Sunday, February 7, 2010

Used Books... Bring Back Old Memories

I made my yearly pilgrimage to the Mansfield Public Library in Storrs yesterday. Just off the University of Connecticut's campus, the Friends of the Mansfield Library create quite the buzz around southern New England with their semi-annual used book sale. I was fortunate to arrive early and keen enough to realize volunteers were handing out tickets; and at number 26, I was optimistic that I could land a handful of classics and perhaps locate a few recently released best selling novels. However, by the time the doors opened at 9:00 A.M., I was no match for the "Amazon-hounds" that poured through the door, bar-code readers in hand, grabbing anything and everything.
I'm all for the free-market and capitalism, but the last thing I wanted was to jostle for position to buy a used copy of The Secret Life of Bees.

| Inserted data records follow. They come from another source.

Computed values

| Compound | Symmetry | System | Theory | Remark | Result |
|---|---|---|---|---|---|
| Ba2FeVO6 | Pmm2 | -2.4% uniaxial strain along [100], other dimensions held | DFT-PBEsol | - | calculated band-gap energy 0.00 eV |
| Pb<sub>3</sub>HfNb<sub>2</sub>O<sub>9</sub> | Cmmm, no. 65 | biaxially strained by +1% in the (001) plane | DFT (LDA) | - | density of states N(E) averaged over approximately E<sub>F</sub> ± 0.4 eV 0.307 states/eV per atom; strain-induced change in total energy 3.236 meV/atom; average in-plane normal stress (+ tensile, − compressive) 4.013 GPa |
| Sc<sub>2</sub>AlGaO<sub>6</sub> | Cm, no. 8 | biaxially strained by -2.4% in the (010) plane | DFT-PBE | doubtful | m<sub>h</sub>* (harmonic average over directions) 1.612 m0 |
| Sr<sub>3</sub>V<sub>2</sub>O<sub>5</sub>F<sub>2</sub> | I4/mmm, no. 139 | - | PBE+U | - | magnetic moment 0.00 Bohr magnetons per atom |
DFT results

Q: What does LC-ωPBE-D3(BJ)/SMD//B3LYP-D4 with no outer waters give for the aqueous conversion of [Hf(C6H6O7)(H2O)5]²⁺ (dodecahedral, singlet, ligand bound by 1 alcohol OH and 2 carboxyl O, protonated at carboxyl O and coordinated alcohol O) to [Hf(C6H6O7)(H2O)5]²⁺ (square antiprismatic, singlet, ligand bound by 1 alcohol O and 2 carboxyl O, protonated at carboxyl O ×2) (ligand, in any protonation state: citrate) (remark: not checked against measurements)?
A: The ΔG° at 25 °C is -0.1 kJ mol⁻¹.

Q: What does r²SCAN-D4/SMD//B3LYP-D4 with no outer waters give for the aqueous conversion of [Ce(C4H4O6)(H2O)6]⁺ (dodecahedral, doublet, ligand bound by 2 carboxyl O, protonated at alcohol O ×2) to [Ce(C4H4O6)(H2O)5]⁺ (dodecahedral, doublet, ligand bound by 1 alcohol OH and 2 carboxyl O, protonated at alcohol O and coordinated alcohol O) (balanced by liquid water; ligand, in any protonation state: L-tartrate) (remark: not checked against measurements; Ce's f orbital was held fixed, which can move it by several kJ/mol)?
A: The ΔG° at 25 °C is 6.3 kJ mol⁻¹.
Formula; Space group; Case; Method; Remark; Result
Pu3Mg4Ni4; Immm; -; DFT-r2SCAN; the magnetic order is undecided; "max. atomic moment 4.67 μ_B; magnetisation μ0M 0.00 T; magnitude of the spin polarization at the Fermi level 0.0 %; energy change from FM to the most stable non-FM ordering -1 meV per magnetic atom"
rhombohedral BaPb₄Cl₁₀; R-3m, rhombohedral; -; r2SCAN+rVV10; -; cell volume per atom 28.9 Å^3/atom
tetragonal Pd₄Bi(121); I4/m, tetragonal; -; RPBE; -; "RPBE-calculated oxygen adsorption energy ΔE_O* 1.66 eV; ΔE_OH* (RPBE) 0.84 eV; ΔE(*O) − ΔE(*OH) (GGA-RPBE) 0.81 eV"
10^20 cm⁻³ Al-doped 4H-SiC from growth at 2175 °C and anion share 1; -; -; HSE06 defect energies in mass action; -; "base-10 logarithm of the hole concentration per cm³ 18.92; log₁₀(compensating charge density/cm⁻³) 16.73; solute supersaturation Δμ -0.253 eV"
Be9H4O7; I-4m2; -; r2SCAN+rVV10; -; enthalpy of formation -2.09 eV atom⁻¹
tetragonal CaCo₂Ge₂(001); I4/mmm, tetragonal; another cut, no spin; DFT-PBE; -; work function φ 2.16 eV
CuInSe₂ doped to 10^18 cm⁻³ with lithium and prepared at a growth temperature of 600 °C, a copper share of 0.7 and an anion share of 1; -; -; VASP (PBEsol); -; "base-10 logarithm of the hole concentration per cm³ 20.89; acceptor ionization energy 0.0386 eV; log₁₀(compensating charge density/cm⁻³) 20.02; solute supersaturation Δμ -0.676 eV"
Pt2GaPb2; P-3m1; -; DFT-r2SCAN; -; "ρ_calc 12.51 g/cm³; signed distance to the hull of all other phases (positive above) 74 meV per atom; energy of cohesion 4.32 eV atom⁻¹; density of states at the Fermi level 0.47 per eV per atom"
glaserite-type K₃ScV₂O₈; -; -; DFT-r2SCAN; -; enthalpy of formation -2.80 eV atom⁻¹
PbIBr; P-3m1; -; DFT-HSE06; -; computed minimum vertical gap between the valence and conduction bands 3.15 eV
spinel ZnSc₂O₄; -; -; DFT-r2SCAN; without LO-TO splitting; ω_max(Γ) 633 1/cm
rhombohedral La₂SF₄(10-11); R-3m, rhombohedral; -; DFT-r2SCAN; -; E_vac − E_VBM 5.94 eV
rhombohedral CdNiO₃; R-3, rhombohedral; -; r2SCAN+U; -; enthalpy of formation -0.95 eV atom⁻¹
monoclinic trilead diarsenate; C2, monoclinic; -; DFT-HSE06; -; computed minimum vertical gap between the valence and conduction bands 4.78 eV
TiW2Os3N2; P-3m1; (0001) surface; DFT-r2SCAN; -; surface formation energy 2.85 J m⁻²
trigonal Ca₃Co₂Al₄Si₇; P-3m1, trigonal; -; DFT-r2SCAN; -; enthalpy of formation -0.39 eV atom⁻¹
Calculated properties

B20 CoSi (at 1.5 GPa) was studied in PET-OMAD-S (machine-learned potential) (remark: without LO-TO splitting), where its ω_max(Γ) equals 440 cm⁻¹. In experiments on CoSi (P213) at ambient pressure, the highest zone-centre phonon is 420 cm⁻¹ (single crystal, infrared reflectivity).

Within PBEsol, cubic LiMgRhSn (space group F4̄3m) (remark: without LO-TO splitting) is found to have an ω_max(Γ) of 372 cm⁻¹.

Calculated properties

At the B3LYP+SOC level, tetragonal ordered Cs0.5Rb0.5BrF (space group I4mm, No. 107) shows a computed energy gap of 3.79 eV. According to GGA-PBEsol, trigonal ordered GaP0.5As0.25Sb0.25 (space group P3m1, No. 156) has a ΔEf of -0.25 eV atom⁻¹.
crystal	symmetry	functional	perceptual lightness L*	CIELAB a*	yellowness (b*)	chroma C*
LaPtCuGa5	Imm2	r²SCAN	83	0.00	1	1
Sn$_{3}$Pt$_{4}$ScBa$_{2}$	P$\bar{4}$m2	r²SCAN	72	4	-1	4
In$_{9}$Pd$_{2}$Mg$_{3}$	Immm	r²SCAN	88	0.00	-1	1
Bi$_{4}$ZrScCa$_{2}$	P2/m	r2SCAN+rVV10	65	4	0.00	4
Al$_{16}$Zn$_{13}$	I$\bar{4}$3m	r²SCAN	96	0.00	0.00	0.00
ZnPt$_{6}$Co	P4/mmm	r²SCAN	86	1	4	4
LaIrBN	P4/nmm	r²SCAN	68	-2	0.00	2
Bi$_{2}$InHf	R$\bar{3}$m	r2SCAN+rVV10	84	0.00	1	1
Rh$_{2}$MgSr$_{2}$	Immm	r²SCAN	74	2	2	3
In$_{2}$Pd$_{3}$Mg	P$\bar{3}$m1	r²SCAN	77	19	25	32
Bi$_{2}$PtBa	Cmcm	r2SCAN+rVV10	73	1	2	2
SrCaAgGe	F-43m	r²SCAN	77	5	-2	5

Q: What does PBEsol give for the (100) surface of CaPbO3 (space group Pnma) (11.8 Å film)?
A: The ionization potential (IP) is 6.23 eV.

Q: What does HSE06 give for a neutral vacant oxygen site (VO) (next to 3 Ga and 1 Mg) in rhombohedral Ga<sub>4</sub>ZnMgO<sub>8</sub> (space group R3m, #160) (28-atom cell)?
A: The theoretical largest E<sub>g</sub> near the Fermi energy is 2.613 eV and the theoretical energy of the lowest unoccupied state relative to the highest occupied state is 2.613 eV.
Experimentally, undoped Zn0.5Mg0.5Ga2O4 (alloy, spinel, Fd-3m) has an optical gap of 4.75 eV (single crystal, 298 K, direct, from α² extrapolation, optical absorption).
Q: What does DFT-r2SCAN give for GaSc₂YN (P4/mmm)?
A: The formation energy is -1.21 eV per atom.

Task: estimate the DFT-r2SCAN result for AlZnCuV (P4mm).
Answer: formation energy -0.20 eV per atom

Task: estimate the r2SCAN+rVV10 result for AgAuAl2Te4 in I-42m.
Answer: NN Al–Te separation 2.65 Å, NN Au–Te separation 2.72 Å and NN Ag–Te separation 2.75 Å

Q: What does r2SCAN meta-GGA give for K2TiSi6O15 in P2_1, #4?
A: The NN Si–O separation is 1.58 Å, the NN Ti–O separation is 1.91 Å and the NN K–O separation is 2.66 Å.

With r²SCAN, we obtain for Ag5(PO4)Te (space group P4/nmm) a highest infrared-active longitudinal optical mode frequency of 1017 cm⁻¹.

Calculated properties

HSEsol run on Na4Lu4Se5S3 (Cm, no. 8) (remark: doubtful: it includes the strain energy of another functional's geometry) finished: mixing enthalpy with respect to R-3m NaLuSe2 and R-3m NaLuS2 = 8.919 meV/atom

Formula & Symmetry & System & Functional & Result \\
\hline
rhombohedral Ba$_3$Au$_2$ & R$\bar{3}$, rhombohedral & - & DFT-PBEsol & mean atomic volume 35.9 Å³/atom \\
rhombohedral MgGe(BO$_3$)$_2$ & R$\bar{3}$, rhombohedral & - & r²SCAN+U & net magnetic moment μ 0.00 μB per atom \\
cubic Sc$_4$GeTe$_3$ & Pm$\bar{3}$m, cubic & - & r²SCAN+rVV10 & weighted surface energy γ̄ (Wulff shape) 0.584 J/m²; Wulff area fraction of the main facet family 100 %; Wulff shape flatness 1; Wulff shape elongation 1; sphericity of the Wulff shape 0.81; E$_{form}$ (5 nm NP) -1.084 eV per atom \\
monoclinic Ca$_2$RuSi$_2$ (20$\bar{1}$) surface & C2/m, monoclinic & - & DFT-r2SCAN & work function φ 2.40 eV \\
TiZn3Ga3 & R-3m & - & DFT-r2SCAN & net magnetic moment μ 0.00 μB per atom \\
orthorhombic La$_2$Pd$_4$Zn$_5$ (011) surface & Fmmm, orthorhombic & - & RPBE & specific surface energy 0.88 J/m² \\
Zr5Pb3Sn & P63/mcm & (0001) surface & DFT-r2SCAN & specific surface energy 1.40 J/m² \\
monoclinic Na$_2$AsS$_3$ & C2/m, monoclinic & - & DFT-r2SCAN & net magnetic moment μ 0.00 μB per atom \\
tetragonal YHfSn & P4/nmm, tetragonal & - & DFT-r2SCAN & bulk modulus B$_0$ 82 GPa \\
SrAgHg & Pnma & - & DFT-r2SCAN & rigidity modulus 13 GPa; Young's modulus 35 GPa \\
Gd2OsAg & Fm-3m & - & DFT-r2SCAN & maximum local magnetic moment 7.15 Bohr magnetons; saturation magnetization 1.93 T; absolute DOS spin polarization at E$_F$ 20 %; energy change from FM to the most stable non-FM ordering 21 meV per magnetic atom \\
Pd4B & C2/c & (100) surface & DFT-r2SCAN & specific surface energy 1.49 J/m² \\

We ran r2SCAN on Zr$_2$IrSi$_2$ [Immm] and found that its volume is 16.7 Å³ per atom.
When Y3Cu2Au [P-3m1] is calculated with r2SCAN, the nearest neighbours (Y–Cu) is 2.94 Å and the nearest neighbours (Y–Au) is 3.04 Å.
When Zr$_8$Co$_3$Au [C222] is calculated with r2SCAN, the magnetisation is 0.051 T and the spin polarisation at Fermi level is -6 %.
We ran r2SCAN on Y$_2$Rh$_5$Sb$_3$ [Cmc2$_1$] and found that its states at the Fermi level per eV per atom of its element (Y 4d) is 0.61, its states at the Fermi level per eV per atom of its element (Rh 4d) is 0.65, its states at the Fermi level per eV per atom of its element (Sb 5s) is 0.031 and its states at the Fermi level per eV per atom of its element (Sb 5p) is 0.38.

Computed values

Calculations on a Zn atom (bonded to 5 O; 3.39 Å from the defect) at an O vacancy holding one H (charge +1; as H on metal; the missing O was bonded to 2 In, 1 Ga and 1 Zn; nearest metals Ga at 1.8 Å, Zn at 2.2 Å, In at 2.6 Å, In at 2.8 Å and Ga at 3.3 Å) in InGaZnO4 quenched into the amorphous state at 270 K ps⁻¹ with LAK on r2SCAN geometries (remark: such values missed their lab check; a learned potential made the glass) yield a ⁶⁷Zn quadrupolar coupling constant C_Q of 13.2 MHz.
With LAK on r2SCAN geometries, we obtain for a Zn atom (bonded to 4 O; 2.61 Å from the defect) at an O vacancy holding one H (charge -1; as H on metal; the missing O was bonded to 1 Ga and 2 Zn; nearest metals Ga at 1.5 Å, Zn at 1.7 Å, Zn at 1.8 Å, Zn at 2.7 Å and Ga at 3.3 Å) in amorphous 1:3:6 indium-gallium-zinc oxide (remark: such values missed their lab check; a learned potential made the glass; metals trap two of the electrons, and in HSE06 such forms are almost never as stable as charge +1) a ⁶⁷Zn quadrupolar coupling constant C_Q of 28.7 MHz.
Calculations on a Zn atom (bonded to 4 O; 3.40 Å from the defect) at an O vacancy holding one H (charge +1; as H on metal; the missing O was bonded to 2 Ga and 1 Zn; nearest metals Ga at 1.8 Å, Ga at 2.1 Å, Ga at 3.2 Å, Zn at 3.4 Å and Zn at 3.4 Å) in amorphous 1:1:2 indium-gallium-zinc oxide with LAK on r2SCAN geometries (remark: such values missed their lab check; a learned potential made the glass; includes a lasting rearrangement of the glass) yield a ⁶⁷Zn quadrupolar coupling constant C_Q of -19.0 MHz.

One bright spot, however, was when I overheard a conversation at the breakfast counter, set with blueberry muffins, friendship breads, and your choice of either "Starbuck's coffee" (I'm a Hills Brothers man myself). Even though I had never met the gentleman, I knew I had a connection. Second box of books in hand, I stumbled over to the card table where the two cashiers sat, bundled in quilts near the exit. The man stood just over six feet and with his southern accent and hometown wit, worked the crowd like an auctioneer. "Your first name wouldn't be Sam?" I asked." And before he could answer, a man beside him assured me he was Sam. "Sam Pickering?" I followed up, hoping I hadn't just met any ole Sam.
I went on to introduce myself, and without pause Mr. Pickering said, "thee Mark Maciolek that Francelia Butler always talked about? Francelia spoke very highly of you."

Sam, you made my day... bringing back memories of a dear friend, Dr. Francelia Butler.
(Dr. Butler, above, is shown in this 1985 photo with Walter Cronkite.) You will never know how much those words "she spoke very highly of you..."meant to me yesterday, for 12 years have gone by since her passing. Like Francelia and Sam, I too teach... often swimming up stream. Over the years I realized Francelia had never learned I went back to get my teacher certification, and that she was the inspiration for so many things that I have accomplished.

Sam, you not only brought back fond memories, but lessons learned years ago, that I need to be reminded of now. Thank you.... and by the way, that used book I had bought of yours...the one I couldn't remember... {AUTUMN SPRING}... I love it.